### [Work to complete]
Give back an exact copy of the lines in the records below, from the line that has "## rock-salt CdO, +1.6% [111] uniaxial strain" through the line that has "HfMoN₂; P3; neutral", and nothing besides.

Stored data entries:
■ ■ ■

DFT results

Calculations on AlMe3 adsorbed on α-cristobalite SiO2(101) with 4.9 Si-CH3 per nm² (adsorbed without dissociation, 0.61/nm²) with rev-vdW-DF2//r²SCAN+rVV10 (remark: not checked against measurements; counts from the monomer, though the vapour can be largely dimers) yield an adsorption energy (negative if bound) of -0.36 eV.
With HSE06 (partly with r²SCAN force constants) + T-matrix and Boltzmann transport, we obtain for an O(N) center in beta-silicon nitride (space group P6_3/m) (N 2c site on the threefold axis, -1 charge state, free-carrier scattering neglected, defect concentration 1 × 10²⁰ cm⁻³, directionally averaged) (remark: the same calculation in r2SCAN missed its lab check on dopants that give free carriers; this method makes the pure crystal's conductivity far too high) a lattice thermal conductivity at 300 K (with only the defect's mass change) of 203 W/(m K).
With r²SCAN+rVV10, we obtain for H2S/Si(111)-(2×2) adatom/rest-atom reconstruction (bare) (adsorbed without dissociation, 0.65/nm²) (remark: at best metastable, as a reacted form is lower in r2SCAN+rVV10) a deformation energy of the surface of 0.00 eV, a deformation energy of the adsorbate of 0.00 eV, an interaction energy of the deformed adsorbate and surface of -0.35 eV, a nonlocal dispersion term of the adsorption energy of -0.14 eV, a zero-point energy change on adsorption of 0.03 eV and a highest harmonic wavenumber of the adsorbate of 2676 cm-1.
Calculations on Ti-site co-substituted SrTiO3 perovskite (1 In + 1 Nb, 4-f.u. cell) (stress-free P1 structure, lowest-energy arrangement identified) with r²SCAN+rVV10 (remark: not checked against measurements) yield a mean bond length of Nb of 1.975 Å, a shortest bond of Nb of 1.949 Å, an effective coordination number of Nb of 5.9, a largest displacement of Nb from its ideal site of 0.04 Å and a largest displacement of O from its ideal site of 0.50 Å.
Calculations on the elementary step BH3* → BH2* + H* on F-covered Mo(110) with 7.1 preadsorbed F atoms per nm² (surface cell area 1.12 nm²) with RPBE//rev-vdW-DF2 (remark: not checked against measurements; the layer rearranges into a higher form than its reference, and a lower one may exist) yield a reaction energy (each species adsorbed separately) of 0.04 eV.
With HSE06 on r²SCAN+rVV10 geometries, we obtain for zinc blende AlN with In on 8.33% of the cation sites (stress-free, one quasi-random Al44In4N48 cell) (remark: not checked against measurements) a highest filled level relative to the wurtzite phase's (aligned at the anions) of -0.16 eV and a lowest empty level relative to the wurtzite phase's (aligned at the anions) of -0.38 eV.
With ωB97M-V//r²SCAN+rVV10, we obtain for SiI4 adsorbate on non-crystalline HfO2 with an areal density of 6.7 OH groups per nm² (adsorbed without dissociation, 0.84/nm²) (remark: not checked against measurements; one small patch, and a learned potential made the glass; at best metastable, as a reacted form is lower in r2SCAN+rVV10) an adsorption energy (negative if bound) of -1.68 eV.
Calculations on the band of the antisymmetric Hf-N stretch of N bonded to two C and Hf (mixed with the rock of CH3 bonded to N; one mode per cell) at the reacting site after the step O-H* + Hf(NMe2)4 → O-Hf(NMe2)3* + HNMe2 on Ge(100)-(2×1) surface made up of H–Ge–Ge–OH dimers with all OH groups on one side of the row (cell area 1.3 nm²) with PBEsol (remark: the product may have lower forms) yield a mean length of the stretching bonds of 2.019 Å.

Calculated properties

Task: estimate the r2SCAN result for P2 Rh2 Y1 in P4/nmm, tetragonal (+2% uniaxial strain along [001]).
Answer: mean ε_trans -0.755 %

DFT results

## zinc-blende GaP, (001) biaxial strain, ε = -1.5%
r²SCAN results
atomic volume: 20 Å³/atom
measured: unstrained GaP (F-43m): volume 20.24 Å³/atom (diffraction)

## AuCs (Pm-3m, no. 221), at 4.5 GPa
CHGNet 0.3.0 (machine-learned potential) results
atomic volume: 33 Å³/atom
measured: AuCs (Pm-3m) at ambient pressure: volume 38.71 Å³/atom (diffraction)

## AlCuTiW (F-43m, no. 216)
DFT-LDA results
atomic volume: 14 Å³/atom

## GaAlN2 (R-3m)
PET-OMAD-S (machine-learned potential) results
atomic volume: 9 Å³/atom

## Si5Sn (I-4m2, no. 119)
GFN1-xTB (tight binding) results
atomic volume: 23 Å³/atom

## AlB2-type B2Sc
GGA-PBEsol results
atomic volume: 10 Å³/atom
measured: volume 10.08 Å³/atom (diffraction)

## LiPdAl2 (Fm-3m)
DFT-LDA results
atomic volume: 13 Å³/atom
measured: volume 13.81 Å³/atom (diffraction)

## body-centered cubic Mo
LAK results
atomic volume: 16 Å³/atom
measured: volume 15.59 Å³/atom (diffraction)

## rock-salt CdO, +1.6% [111] uniaxial strain
GGA-PBEsol results
atomic volume: 13 Å³/atom
measured: unstrained CdO (Fm-3m): volume 12.95 Å³/atom (diffraction)

## BaHgO2 (R-3m, no. 166), (0001) biaxial strain, ε = -0.5%
r²SCAN results
atomic volume: 24 Å³/atom
measured: unstrained BaHgO2 (P6322): volume 20.59 Å³/atom (diffraction)

## zinc-blende CdTe (F-43m)
PET-MAD-S 1.6 (machine-learned potential) results
atomic volume: 35 Å³/atom
measured: volume 34.01 Å³/atom (diffraction)

## kotulskite (PdTe) (P63/mmc), at 2 GPa
GGA-PBEsol results
atomic volume: 21 Å³/atom
measured: PdTe (P63/mmc) at ambient pressure: volume 21.17 Å³/atom (diffraction)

Calculated properties

Crystal; Space group; Case; Functional; Remark; Result
HfMoN₂; P3; neutral molybdenum antisite on the hafnium site (Mo_Hf) (6-fold site), 36 atoms per supercell; vdW-DF; -; density of states within about 0.4 eV of the Fermi level 0.320 states/eV per atom
TiCrC2; R-3m; N substituting for C, 1 in 14; GGA-PBE; doubtful; "density of states within about 0.4 eV of the Fermi level 0.520 states/eV per atom; spin polarisation near the Fermi level -0.35 %; largest spin moment on one atom 1.199 μB"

First-principles data

## ordered Ta0.5Nb0.5N [No. 187], at 12 GPa
DFT (PBEsol) results
density of states at the Fermi level: 0.178 states/eV per atom
mean Fermi velocity: 4.910 10⁵ m/s

## HfN [P63mc]
WC results
density of states at the Fermi level: 0.707 states/eV per atom

## YNb [No. 166]
r2SCAN meta-GGA results
density of states at the Fermi level: 1.174 states/eV per atom
mean Fermi velocity: 4.759 10⁵ m/s
energy relative to the P-6m2 structure: 15.22 meV/atom

## Si7C [No. 156], +1.6% uniaxial strain along [11-20], other dimensions held
PW91 results
density of states at the Fermi level: 0.075 states/eV per atom

## Pb2HfNbO6 [No. 99], at 9 GPa
r2SCAN meta-GGA results
density of states at the Fermi level: 0.448 states/eV per atom

## Ti3Sn [No. 221]
WC results
density of states at the Fermi level: 1.225 states/eV per atom
mean Fermi velocity: 2.039 10⁵ m/s

## CoPdAuIn [No. 216], at 4 GPa
r²SCAN+rVV10 results
density of states at the Fermi level: 0.555 states/eV per atom
mean Fermi velocity: 6.256 10⁵ m/s
spin polarisation near the Fermi level: -46.41 %
largest spin moment on one atom: 2.063 μB

## Ru3Rh2Al5 [No. 123], +1% biaxial strain in the (100) plane
DFT (PBEsol) results
remark: doubtful: the k-mesh, or the interpolation on it, may be too coarse
density of states at the Fermi level: 0.573 states/eV per atom

## Pd4FePt3 [No. 139]
r2SCAN meta-GGA results
remark: doubtful
density of states at the Fermi level: 1.060 states/eV per atom
spin polarisation near the Fermi level: -39.66 %

## iron monoboride [No. 62]
DFT (PBE) results
density of states at the Fermi level: 0.816 states/eV per atom
spin polarisation near the Fermi level: -79.09 %
largest spin moment on one atom: 1.178 μB
experimental value: ordered moment = 1.1 μB (for Fe, 4 K, magnetisation)

## Hf3Ti3AuAl2 [No. 38]
rSCAN results
density of states at the Fermi level: 0.789 states/eV per atom

## AuHgPb8 [C222], +3% biaxial strain in the (010) plane, other dimensions held
vdW-DF-cx results
remark: doubtful
density of states at the Fermi level: 0.508 states/eV per atom

## WMn [Cmmm], +3.38% shear strain between [100] and [001]
vdW-DF-cx results
density of states at the Fermi level: 0.845 states/eV per atom
mean Fermi velocity: 4.463 10⁵ m/s
spin polarisation near the Fermi level: 40.81 %
largest spin moment on one atom: 1.415 μB
energy relative to the unstrained cell: 6.254 meV/atom
shear stress: 4.369 GPa

## AuAgHg2 [Pmm2], -2.25% biaxial strain in the (001) plane
DFT (PBE) results
density of states at the Fermi level: 0.321 states/eV per atom

## Nb3CrN4 [No. 44], -1% biaxial strain in the (010) plane
DFT (PBEsol) results
density of states at the Fermi level: 0.365 states/eV per atom
energy relative to the unstrained cell: 4.622 meV/atom
mean in-plane stress, positive in tension: -7.502 GPa

## vanadium nitride [No. 186], +1.5% biaxial strain in the (0001) plane, other dimensions held
SCAN results
density of states at the Fermi level: 0.481 states/eV per atom
mean Fermi velocity: 2.348 10⁵ m/s

## MoSiC2 [P63mc], at 6 GPa
DFT (PBEsol) results
density of states at the Fermi level: 0.329 states/eV per atom

## TiMo [No. 65], at 12 GPa
PBEsol+SOC results
density of states at the Fermi level: 1.079 states/eV per atom
mean Fermi velocity: 4.722 10⁵ m/s

## Zr2Nb3C2N3 [No. 8], +3% uniaxial strain along [100]
DFT (PBEsol) results
density of states at the Fermi level: 0.363 states/eV per atom
energy relative to the unstrained cell: 11.59 meV/atom
uniaxial stress, positive in tension: 10.62 GPa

■ ■ ■

### [Problem solution]
## rock-salt CdO, +1.6% [111] uniaxial strain
GGA-PBEsol results
atomic volume: 13 Å³/atom
measured: unstrained CdO (Fm-3m): volume 12.95 Å³/atom (diffraction)

## BaHgO2 (R-3m, no. 166), (0001) biaxial strain, ε = -0.5%
r²SCAN results
atomic volume: 24 Å³/atom
measured: unstrained BaHgO2 (P6322): volume 20.59 Å³/atom (diffraction)

## zinc-blende CdTe (F-43m)
PET-MAD-S 1.6 (machine-learned potential) results
atomic volume: 35 Å³/atom
measured: volume 34.01 Å³/atom (diffraction)

## kotulskite (PdTe) (P63/mmc), at 2 GPa
GGA-PBEsol results
atomic volume: 21 Å³/atom
measured: PdTe (P63/mmc) at ambient pressure: volume 21.17 Å³/atom (diffraction)

Calculated properties

Crystal; Space group; Case; Functional; Remark; Result
HfMoN₂; P3; neutral molybdenum antisite on the hafnium site (Mo_Hf) (6-fold site), 36 atoms per supercell; vdW-DF; -; density of states within about 0.4 eV of the Fermi level 0.320 states/eV per atom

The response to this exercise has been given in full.